## REQUIRED WORK
Give back exactly the lines of the data below, starting with the line that has "BBeLiO$_3$ & #4 & - & - & HSE06 & - & 9.79 \\" and going on through the line that has "hafnium titanium oxide".

## DATA SHOWN

First-principles data

| Crystal | Symmetry | expt. | Method | Result |
|---|---|---|---|---|
| Na2TlInF6 | R3 | - | r2SCAN | in-plane (ab) electron effective mass 0.81 m₀; electron effective mass me* along the c direction 0.88 m₀ |
| MnInVF6 | C2, #5 | - | r2SCAN+U | electron effective mass me* at 4° to [101] 13 m₀ |
| La3AlTiS7 | P6_3, #173 | - | r2SCAN | electron effective mass me* along the c direction 0.51 m₀ |
| HgBeSe2 | P-4m2, #115 | - | r2SCAN | in-plane (ab) electron effective mass 0.11 m₀; electron effective mass me* along the c direction 0.18 m₀ |
| RbBiVI6 | P312, #149 | - | r2SCAN+U+rVV10 | in-plane (ab) electron effective mass 1.5 m₀; electron effective mass me* along the c direction 1.0 m₀ |
| C8H12CuN6O4 | P-1, #2 | - | r2SCAN+rVV10 | effective mass of electrons along the crystallographic a axis 9.7 m₀ |
| magnesium hydride | Pbca, #61 | - | r2SCAN | effective mass of electrons along the crystallographic a axis 0.42 m₀; me*[010] 0.68 m₀; electron effective mass me* along the c direction 1.0 m₀ |
| Cs3Tl2I3Br2 | I4/mmm, #139 | - | r2SCAN+rVV10 | in-plane (ab) electron effective mass 0.51 m₀; electron effective mass me* along the c direction 0.47 m₀ |
| CuAu-ordered In0.5Ga0.5P | - | In0.5Ga0.5P (alloy, F-43m): electron mass 0.092 m_e (film, optically detected cyclotron resonance) | r2SCAN | in-plane (ab) electron effective mass 0.11 m₀; electron effective mass me* along the c direction 0.14 m₀ |
| TlFeMo2O8 | P-3m1, #164 | - | r2SCAN+U | in-plane (ab) electron effective mass 2.2 m₀; electron effective mass me* along the c direction 43 m₀ |
| C10H21ClCuN3Si | P-1, #2 | - | r2SCAN+rVV10 | me* at 17° from the (010) plane normal 1.6 m₀; electron effective mass me* at 27° to [10−1] 2.8 m₀; electron effective mass me* at 7° to [101] 3.0 m₀ |
| CeMo2SbO9 | C2/c, #15 | - | r2SCAN+U | effective electron mass at 7° to the ab-plane normal 3.3 m₀; electron effective mass in a direction tilted 7 degrees from the a axis 3.5 m₀; me*[010] 7.0 m₀ |
| KLi4TlBi2 | P4/mmm, #123 | - | r2SCAN | in-plane (ab) electron effective mass 0.084 m₀; electron effective mass me* along the c direction 1.0 m₀ |
| CeTeO5 | C2/c, #15 | - | r2SCAN | electron effective mass me* along the c direction 8.3 m₀; me*[010] 14 m₀ |
| LaMgFe2O6 | P1 | - | r2SCAN+U | electron effective mass me* at 6° to [110] 0.28 m₀; me* (3° from [001]) 1.1 m₀; electron effective mass me* at 8° to [1−10] 1.9 m₀ |
| Li2AgAlF6 | R3, #146 | - | r2SCAN | in-plane (ab) electron effective mass 0.67 m₀; electron effective mass me* along the c direction 0.65 m₀ |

{"compound": "SrTa2O6", "space_group": "C2/m", "system": "+1.5% biaxial strain in the (100) plane", "method": "HSE06+BSE", "electron–hole binding energy of the lowest direct excitonic state [eV]": 1.113, "lowest dipole-allowed exciton energy [eV]": 5.039, "refractive index n at 589 nm with electron-hole interaction": 2.021}
{"compound": "Rb3AlF6", "space_group": "I4/mmm", "method": "G0W0+BSE", "electron–hole binding energy of the lowest direct excitonic state [eV]": 1.454, "refractive index n at 589 nm with electron-hole interaction": 1.398}
{"compound": "LiTcO4", "space_group": "Cmcm", "system": "on the lattice of LiMnO4", "method": "HSE06+BSE", "electron–hole binding energy of the lowest direct excitonic state [eV]": 2.319, "lowest dipole-allowed exciton energy [eV]": 3.659, "absorption edge at α = 10 μm⁻¹ [eV]": 3.561}
{"compound": "Na2TiF6", "space_group": "P-31m", "method": "HSE06+BSE", "electron–hole binding energy of the lowest direct excitonic state [eV]": 4.119, "lowest dipole-allowed exciton energy [eV]": 4.084, "refractive index n at 589 nm with electron-hole interaction": 1.553, "lab value": "Na2TiF6 (hexagonal, P321): refractive index = 1.412 (at 589 nm, along c)"}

Computed values

compound, symmetry, functional, remark, energy of mixing from Pd3Sn and Cu3Sn in the Pm-3m structure [meV/atom]
Cu2PdSn, P4/mmm, vdW-DF-cx, doubtful: it includes the strain energy of another functional's geometry, -30.03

Calculated properties

AM05 gives rhombohedral Pb₂HgSnSe₄ in R3̄m, rhombohedral (remark: doubtful: the gap is so narrow that the bands may be inverted) a hole eff. mass (directional harmonic avg.) of 0.290 m0. PBEsol gives rhombohedral CdSn₂As₂ in R3̄m, rhombohedral (+1.5% [112̄0]/[11̄00] shear strain) (remark: without LO-TO splitting) a highest optical phonon frequency at Γ of 177 cm^-1.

First-principles data

Pr4N3 in R-3m, (01-15) surface by DFT (PBEsol) => γ_surf 0.97 J/m^2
First-principles data

Within DFT-r2SCAN, tetragonal TaLaF8 (P-4) is found to have a magnetization M of 0.0 μB/atom.
tetragonal MgBa3Te2F4 (I-4m2) was studied in DFT-r2SCAN, where its magnetization M equals 0.0 μB/atom.
tetragonal GaNaS2 (I-42d) was studied in DFT-r2SCAN, where its magnetization M equals 0.0 μB/atom.
hexagonal potassium tetrafluoroaluminate (P-62m) was studied in DFT-r2SCAN, where its magnetization M equals 0.0 μB/atom.
Cu2Al2Si3P7 (C2) was studied in DFT-r2SCAN, where its magnetization M equals 0.0 μB/atom.
Within DFT-r2SCAN, tetragonal germanium phosphide is found to have a magnetization M of 0.0 μB/atom.
Within DFT-r2SCAN, hexagonal TcZr6Sb2 (P-62m) is found to have a magnetization M of 0.1 μB/atom.
LuMnCoB2 (I-4m2) was studied in DFT-PBE, where its magnetization M equals 0.4 μB/atom.
Within DFT-HSE06, SrGa2O4 (R-3m) is found to have a magnetization M of 0.0 μB/atom.
monoclinic Hf3Ba5Sb2O15 (C2/m) was studied in DFT-r2SCAN, where its magnetization M equals 0.0 μB/atom.
cubic InLi7 (Fm-3m) was studied in DFT-r2SCAN, where its magnetization M equals 0.0 μB/atom.
Ti2B2C (P63/mmc) was studied in DFT-r2SCAN, where its magnetization M equals 0.0 μB/atom.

We ran HSE06 on r2SCAN geometries on a Ga atom (bonded to 4 O; 3.35 Å from the defect) at an O vacancy (charge +2; the missing O was bonded to 2 In, 1 Ga and 1 Zn; nearest metals In at 2.3 Å, Zn at 2.5 Å, In at 3.0 Å, Ga at 3.3 Å and Ga at 3.4 Å) in amorphous InGaZnO4 (cooled at 270 K/ps) (remark: such values missed their lab check; a learned potential made the glass; includes a lasting rearrangement of the glass) and found that its ⁷¹Ga C_Q is 27.6 MHz.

CaSc₂FeS₆ (R3̄)
functional: DFT-PBEsol
heat of formation: -1.4 eV/atom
Calculated properties

Calculations on BaSb2Se4 (No. 14) with r²SCAN+rVV10 yield a band center ε_4p − E_VBM of occupied Se states of -2.24 eV.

ωB97M-V//ωB97X-D3(BJ) run on gas-phase dissociative ionization e⁻ + ZnCl2(NHMe2) → ZnCl2 + HNMe2⁺ + 2 e⁻ (remark: not checked against measurements) finished: 0 K thermochemical threshold energy = 9.24 eV
CCSD(T)//ωB97X-D3(BJ) run on gas-phase dissociative ionization e⁻ + phenol → Ph + OH⁺ + 2 e⁻ finished: 0 K thermochemical threshold energy = 17.65 eV
B2GP-PLYP-D3(BJ)//ωB97X-D3(BJ) run on dissociative attachment of a free electron to AlH3(PH3) (gas phase, products AlH2(PH3)⁻ and H) (remark: not checked against measurements) finished: 0 K thermochemical threshold energy = 2.83 eV
r2SCAN-D4//ωB97X-D3(BJ) run on gas-phase dissociative ionization e⁻ + Ru(CO)(CNMe) → Ru(CNMe)⁺ + CO + 2 e⁻, CNMe: methyl isocyanide (remark: not checked against measurements; a ground state's spin is unsure) finished: 0 K thermochemical threshold energy = 8.82 eV
ωB97M-V//ωB97X-D3(BJ) run on the gas-phase dissociative ionization e⁻ + CF3COOH → CF3CO2⁺ (as loosely held pieces) + H + 2 e⁻, parent molecule: trifluoroacetic acid finished: 0 K thermochemical threshold energy = 12.27 eV
CCSD(T)//ωB97X-D3(BJ) run on dissociative ionization of gaseous ScH2(NH2) to ScH2⁺ + NH2 + 2e⁻ by electron impact (remark: not checked against measurements; a ground state's spin is unsure) finished: 0 K thermochemical threshold energy = 11.27 eV
CCSD(T)//ωB97X-D3(BJ) run on gas-phase dissociative ionization e⁻ + GaMe(OH2) → Ga(OH2)⁺ + CH3 + 2 e⁻ (remark: not checked against measurements) finished: 0 K thermochemical threshold energy = 7.81 eV
r2SCAN-D4//ωB97X-D3(BJ) run on gas-phase dissociative attachment (e + Zr(GeH3)Cl3 → GeH3⁻ + ZrCl3) (remark: not checked against measurements) finished: 0 K thermochemical threshold energy = 0.70 eV
r2SCAN-D4//ωB97X-D3(BJ) run on the gas-phase ion-pair formation e⁻ + i-C3F7 → CF3CF⁻ + CF3⁺ + e⁻, parent molecule: heptafluoroisopropyl radical (remark: not checked against measurements) finished: 0 K thermochemical threshold energy = 10.94 eV
CCSD(T)//ωB97X-D3(BJ) run on process SiHFI(g) + e⁻ → SiHI(g) + F⁺(g) + 2e⁻ (remark: not checked against measurements) finished: 0 K thermochemical threshold energy = 22.34 eV
CCSD(T)//ωB97X-D3(BJ) run on electron-attachment-induced cleavage of vapor-phase IrHF3 into neutral IrHF2 and the atomic fluorine anion (remark: not checked against measurements) finished: 0 K thermochemical threshold energy = -0.61 eV
r2SCAN-D4//ωB97X-D3(BJ) run on the gas-phase dissociative ionization e⁻ + AuI2 → AuI + I⁺ + 2 e⁻ (remark: not checked against measurements) finished: 0 K thermochemical threshold energy = 12.71 eV
PBE0-D3(BJ)//ωB97X-D3(BJ) run on reaction IrCl4(g) + e⁻ → IrCl3⁺(g) + Cl(g) + 2e⁻ (remark: not checked against measurements; a ground state's spin is unsure) finished: 0 K thermochemical threshold energy = 11.73 eV
r2SCAN-D4//ωB97X-D3(BJ) run on gas-phase dissociative ionization e⁻ + SbH2(NMe2) → SbH(NMe2) + H⁺ + 2 e⁻ (remark: not checked against measurements) finished: 0 K thermochemical threshold energy = 16.14 eV
r2SCAN-D4//ωB97X-D3(BJ) run on the gas-phase ion-pair formation e⁻ + HfCl3 → HfCl2⁺ + Cl⁻ + e⁻ (remark: not checked against measurements) finished: 0 K thermochemical threshold energy = 9.19 eV
r2SCAN-D4//ωB97X-D3(BJ) run on dissociative ionization of gaseous Sb(SiH3)3 to Sb(SiH3)2⁺ + SiH3 + 2e⁻ by electron impact (remark: not checked against measurements) finished: 0 K thermochemical threshold energy = 10.50 eV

Simulation summary

crystal & symmetry & case & lab value & theory & remark & calculated band gap [eV] \\
\hline
cesium copper iron bromide Cs$_2$CuFeBr$_6$ & #139 & - & - & r2SCANh & - & 1.10 \\
sodium erbium sulfide NaErS$_2$ & #166 & - & - & HSE06 & 4f levels left out & 3.16 \\
Br$_2$CaCu$_2$Te & #164 & - & - & HSEsol & - & 0.60 \\
lithium aluminum hydride LiAlH$_4$ & #82 & - & - & HSE06 & - & 6.39 \\
Tl2AgTaTe4 & I-42m & - & - & HSE06 & - & 1.08 \\
scandium cobalt germanide ScCo$_6$Ge$_6$ & #191 & - & - & r2SCAN & - & 0.00 \\
titanium aluminum silicide TiAlSi & #63 & - & - & r2SCAN & - & 0.00 \\
GeMo$_2$PbS$_6$ & #7 & - & - & r2SCAN+rVV10 & - & 0.73 \\
cesium cadmium tin arsenide Cs$_2$Cd$_3$SnAs$_4$ & #8 & - & - & HSE06 & - & 0.00 \\
barium magnesium chloride Ba$_2$MgCl$_6$ & #225 & - & - & DD-r2SCANH with spin-orbit coupling & - & 6.98 \\
intermetallic Sr$_2$MgBi$_2$ & #36 & - & - & HSE06 & - & 1.01 \\
K3LuBr6 & R-3c & - & - & DD-r2SCANH with spin-orbit coupling & - & 7.54 \\
ordered TlI$_{0.5}$Br$_{0.5}$ & #123 & - & - & r2SCAN+rVV10 & - & 1.92 \\
intermetallic CaPtCd$_2$ & #63 & - & - & r2SCAN & - & 0.00 \\
BBeLiO$_3$ & #4 & - & - & HSE06 & - & 9.79 \\
lithium mercury molybdenum oxide LiHgMoO$_4$ & #2 & - & - & HSE06 & - & 3.69 \\
Rb2Au2ZnAs2 & C2/m & - & - & r2SCAN & - & 1.94 \\
manganese niobium fluoride MnNbF$_6$ & #2 & - & - & r2SCAN+U+rVV10 & - & 0.79 \\
HfZrNi & P4/mbm & - & - & PBE & - & 0.00 \\
HfMoO$_7$Te & #143 & - & - & an optimally tuned hybrid with spin-orbit coupling & - & 6.38 \\
bismuth oxide BiO$_2$ & #15 & - & optical gap = 2.0 eV (at an unstated temperature) & HSE06 & - & 2.36 \\
lithium cobalt aluminum sulfide Li$_2$CoAlS$_4$ & #13 & - & - & r2SCAN & - & 1.53 \\
hafnium titanium oxide HfTi$_2$O$_6$ & #162 & - & - & r2SCANh & - & 4.01 \\
calcium indium arsenide Ca$_3$In$_2$As$_4$ & #58 & start: r²SCAN & - & GW (G₀W₀@r2SCAN) & - & 1.07 \\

Calculated properties

Na6Si3OS8 (space group P21/c) / r²SCAN+D4 / lattice constant a: 6.755 Å / lattice constant b: 14.256 Å / lattice constant c: 17.381 Å / cell angle β: 112.40 degrees
Co2B (space group I4/mcm) / revPBE+D3 / formation energy: -0.31 eV per atom
spessartine (Mn3Al2Si3O12) / DFT (r2SCAN) / cohesive energy: 6.03 eV per atom
RhSi (space group P21/c) / AM05 / formation energy: -0.93 eV per atom; vs experiment: RhSi (P213): formation enthalpy = -122.17 kJ/mol, or -0.63312 eV/atom
Cs2Hg3S4 (space group #72), structure from r2SCAN with the rVV10 vdW correction / G₀W₀@r²SCAN / calculated least direct gap: 3.34 eV; vs experiment: band gap = 2.81 eV (direct)
Heusler Mn2VGa (space group #225) / rVV10 / volume: 12.4 Å³ per atom; vs experiment: volume = 14.15 Å³/atom (diffraction)
pyrite FeS2 (space group Pa-3), on the r2SCAN structure / DFT (PBEsol) (remark: on the structure from r²SCAN) / electronic permittivity: 21.0; vs experiment: electronic permittivity = 21.32 (infrared reflectivity oscillator fit)
2-MnP4 / revPBE / magnetic moment: 0.00 μB per atom
L12 FePd3 (space group Pm-3m) / AM05 / volume: 14.0 Å³ per atom
Cs2W3O9(TeO3) (space group #173) / DFT (LDA) / bulk modulus: 69 GPa
CeRh3 (space group #221) / PBE0 / lattice constant a: 4.008 Å; vs experiment: a = 4.012 Å (Cu3Au type)
KAg2SbS4 (space group #121) / DFT (r2SCAN) / volume: 25.4 Å³ per atom; vs experiment: volume = 25.01 Å³/atom (diffraction)
kesterite-type Cu2ZnGeS4, with r2SCAN cell and atomic positions / an optimally tuned hybrid with spin-orbit coupling / calculated least direct gap: 2.00 eV; vs experiment: band gap = 2.11 eV (10 K, optical transmission)
Ga2Sn2S5 (space group Pna21) / OFR2 / calculated band gap: 1.65 eV; vs experiment: Ga2Sn2S5 (orthorhombic): band gap = 2.02 eV
Dy-211 (BaDy2CuO5) / PBE+D3 / formation energy: -2.78 eV per atom
CsCl-type HoRh / vdW-DF-cx / formation energy: -0.90 eV per atom; vs experiment: formation enthalpy = -174 kJ/mol (298 K, high temperature calorimetry)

## SOLUTION TO THE EXERCISE
BBeLiO$_3$ & #4 & - & - & HSE06 & - & 9.79 \\
lithium mercury molybdenum oxide LiHgMoO$_4$ & #2 & - & - & HSE06 & - & 3.69 \\
Rb2Au2ZnAs2 & C2/m & - & - & r2SCAN & - & 1.94 \\
manganese niobium fluoride MnNbF$_6$ & #2 & - & - & r2SCAN+U+rVV10 & - & 0.79 \\
HfZrNi & P4/mbm & - & - & PBE & - & 0.00 \\
HfMoO$_7$Te & #143 & - & - & an optimally tuned hybrid with spin-orbit coupling & - & 6.38 \\
bismuth oxide BiO$_2$ & #15 & - & optical gap = 2.0 eV (at an unstated temperature) & HSE06 & - & 2.36 \\
lithium cobalt aluminum sulfide Li$_2$CoAlS$_4$ & #13 & - & - & r2SCAN & - & 1.53 \\
hafnium titanium oxide HfTi$_2$O$_6$ & #162 & - & - & r2SCANh & - & 4.01 \\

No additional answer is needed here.